I would say that Clinging can do everything that Climbing can do (and more), except act as a complementary skill to a Perception roll to find out information about the thing being climbed, which could well be important in some cases.

 

Clinging is defined as allowing a character to cling to walls and sheer surfaces 'as if they were level'. Obviously 'clinging' can have a number of special effects, and that may determine whether, or how, it compares to Climbing. The literal definition of the power does not mention anything about Clinging to a sheer surface that is unstable. Let us look at a couple of examples:

 

1. The character wants to move up a wall of soft earth that would crumble if climbed (there are no handholds that would support the character's weight). I would allow someone with Clinging to move up the surface on the basis that, if the surface were level, they could walk on it - although that may depend on the sfx of the clinging. I would not allow a Climbing attempt unless the character has specialist equipment, like a rope he could fix in place or very long pitons. In this case a Climbing roll might be useful (perhaps as a complimentary roll to a Perception roll) to decide where to put your hands and feet - because if you dislodge part of the surface, the whole lot might come down, and you can't Cling to falling earth.
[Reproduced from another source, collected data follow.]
Machine-learning estimates, not calculations

With surrogate HSE06, we obtain for substitutional B on the Ga sublattice beside Ag replacing a Ga atom in crystalline InGaZnO4, with Ga and Zn ordered in rows a binding energy (positive if they attract) (between neutral defects) of 0.63 eV.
These calculated values have been blurred a little, so none is exact

At the approximate HSE06 level, the La$_\text{Zr}$-N$_\text{O}$ associate in m-ZrO$_2$ shows a trap level E$_t$ − E$_v$ (0/-2) of 2.1 eV.
At the approximate HSE06 level, the Sr$_\text{Hf}$-Ta$_\text{Hf}$ associate in Hf1 O2 in Pca2$_1$, #29 shows a pairing energy (Sr$_\text{Hf}$′′ + Ta$_\text{Hf}^{•}$ -> (Sr$_\text{Hf}$-Ta$_\text{Hf}$)′, positive if bound) of 0.8 eV.
At the approximate HSE06 level, the Sc$_\text{Hf}$-W$_\text{Hf}$ associate in ordered Hf$_{0.5}$Zr$_{0.5}$O$_2$ in Pc, #7 (ordered mixed crystal) shows a pairing energy (Fermi energy at mid-gap, positive if bound) of 0.43 eV.
At the approximate HSE06 level, F on O's site next to a vacancy of O in rhombohedral LaAlO3 in R-3c shows a trap level E$_t$ − E$_v$ (+2/+1) of 3.79 eV.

Surrogate-model predictions

monoclinic HfO2, N on O's site next to a vacancy of Hf by ML-predicted HSE06 -> complex binding energy for total charge -2 2.39 eV
Si-I, interstitial Cr next to interstitial Na by surrogate HSE06 -> binding energy associated with Cr_i(+1) + Na_i(+1) → Cr_i–Na_i(+2) -0.18 eV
Surrogate-model predictions

surrogate HSE06 gives a W<sub>Ge</sub>-Va<sub>O</sub> pair in tetragonal GeO<sub>2</sub> (remark: shallow levels aren't counted) an ε(+2/+1) − E<sub>v</sub> of 2.47 eV.

ML-HSE06 predicts that a Cu<sub>Hf</sub>-Li<sub>i</sub> pair in monoclinic HfO<sub>2</sub> (remark: shallow levels aren't counted) has an ε(-1/-2) − E<sub>v</sub> of 2.74 eV.

ML-predicted HSE06 gives a Fe<sub>C</sub>-N<sub>i</sub> pair in 4H-SiC a binding energy of the complex for (Fe<sub>C</sub>-N<sub>i</sub>)<sup>+2</sup> from Fe<sub>C</sub><sup>+1</sup> + N<sub>i</sub><sup>+1</sup> (positive if bound) of 1.08 eV.

ML-predicted HSE06 predicts that an As<sub>N</sub>-Mn<sub>Al</sub> pair in wurtzite AlN (P6<sub>3</sub>mc) (remark: shallow levels aren't counted) has an ε(+1/0) − E<sub>v</sub> of 1.65 eV.

surrogate HSE06 predicts that a C<sub>N</sub>-La<sub>Ga</sub> pair in wurtzite GaN has a binding energy of the complex for E<sub>F</sub> = E<sub>v</sub> + E<sub>g</sub>/2 (positive if bound) of -0.35 eV.

ML-predicted HSE06 predicts that Br<sub>i</sub> migration in zinc-blende BN (F-43m) (q=-1) has a migration barrier of 2.62 eV.

surrogate HSE06 gives a Ga<sub>Ca</sub>-Cu<sub>i</sub> pair in fluorite CaF<sub>2</sub> (remark: shallow levels aren't counted) an ε(+2/0) − E<sub>v</sub> of 6.43 eV.

estimated HSE06 gives an Y<sub>Zr</sub>-O<sub>i</sub> pair in baddeleyite (ZrO<sub>2</sub>) a binding energy of the complex for (Y<sub>Zr</sub>-O<sub>i</sub>)<sup>+2</sup> from Y<sub>Zr</sub><sup>0</sup> + O<sub>i</sub><sup>+2</sup> (positive if bound) of 0.77 eV.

Surrogate-model predictions

Q: What does ML-HSE06 give for the first-neighbour pair formed by the Zn-on-C substitution and substitutional Ge on the Si site in β-SiC (remark: shallow levels aren't counted)?
A: The ε(+2/+1) above the valence band maximum is 0.09 eV.

Q: What does estimated HSE06 give for the Li_Ga-V_Ga pair in β-Ga2O3 (C2/m) (remark: shallow levels aren't counted)?
A: The thermodynamic 0/-1 level above the valence band is 1.77 eV.

Task: estimate the ML-estimated r2SCAN result for interstitially diffusing S [0] in Al2O3 (R-3c) (corundum).
Answer: migration barrier 1.52 eV

Q: What does estimated HSE06 give for interstitial Li next to interstitial O in HfO2 (Pca21)?
A: The binding energy at E_F = the conduction band's bottom is 0.36 eV.

Task: estimate the surrogate HSE06 result for a complex of the Fe interstitial and the Mg-on-Zr substitution at nearest-neighbour separation in Hf0.5Zr0.5O2 in hafnia's polar orthorhombic form, with Hf and Zr in alternate (001) planes (remark: shallow levels aren't counted).
Answer: transition level above valence band (-2/-4) 5.54 eV

Q: What does ML-HSE06 give for a Na atom at an interstitial site beside a K atom at an interstitial site in low quartz (SiO2)?
A: The neutral complex dissociation energy is 3.65 eV.

Q: What does ML-estimated HSE06 give for the first-neighbour pair formed by Nb occupying one Sn site and an extra Cu atom between lattice sites in rutile SnO2 (P42/mnm) (remark: shallow levels aren't counted)?
A: The +3/+2 thermodynamic level (from VBM) is 1.11 eV.

Task: estimate the estimated HSE06 result for interstitial Ni next to interstitial Si in diamond cubic Si (Fd-3m) (remark: shallow levels aren't counted).
Answer: +2/0 level, VBM-referenced 0.49 eV

Q: What does estimated HSE06 give for Mo on Al's site next to interstitial N in rhombohedral LaAlO3?
A: The complex binding energy for total charge +2 is 1.01 eV.

Q: What does ML-predicted HSE06 give for one F atom in an interstitial position as a nearest neighbour of Zr substituting for Ga in wurtzite GaN (P63mc) (remark: shallow levels aren't counted)?
A: The +1/0 level relative to the VBM is 0.24 eV.

Task: estimate the estimated HSE06 result for Ge at a site normally held by O next to C occupying one O site in rutile GeO2 (P42/mnm).
Answer: energy released by the reaction C_O(-1) + Ge_O(-1) → C_O–Ge_O(-2) 1.56 eV

Task: estimate the surrogate HSE06 result for N atom at an interstitial site [0] in zinc-blende CdTe.
Answer: long-range migration barrier 0.93 eV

I'd probably also require the Clinging character to move more slowly and cautiously then normal - but that is just me, I don't think the rules require it.

 

2. The character wants to move up a 'wall' made of thin glass. I would not allow Clinging to work here, or I would but it would break the glass as, if it were level, the character could not stand on it and have it support his weight. I would not allow a Climbing attempt unless the character had equipment that enabled him to avoid putting too much pressure on the surface (a rope or, perhaps, some way of spreading his mass over a greater area).

 

Of course a lot of types of clinging (and I'm looking at you, Spiderman) wouldn't work with the first example, because they involve adhesion to the surface as opposed to (for example) a personal perpendicular gravity field.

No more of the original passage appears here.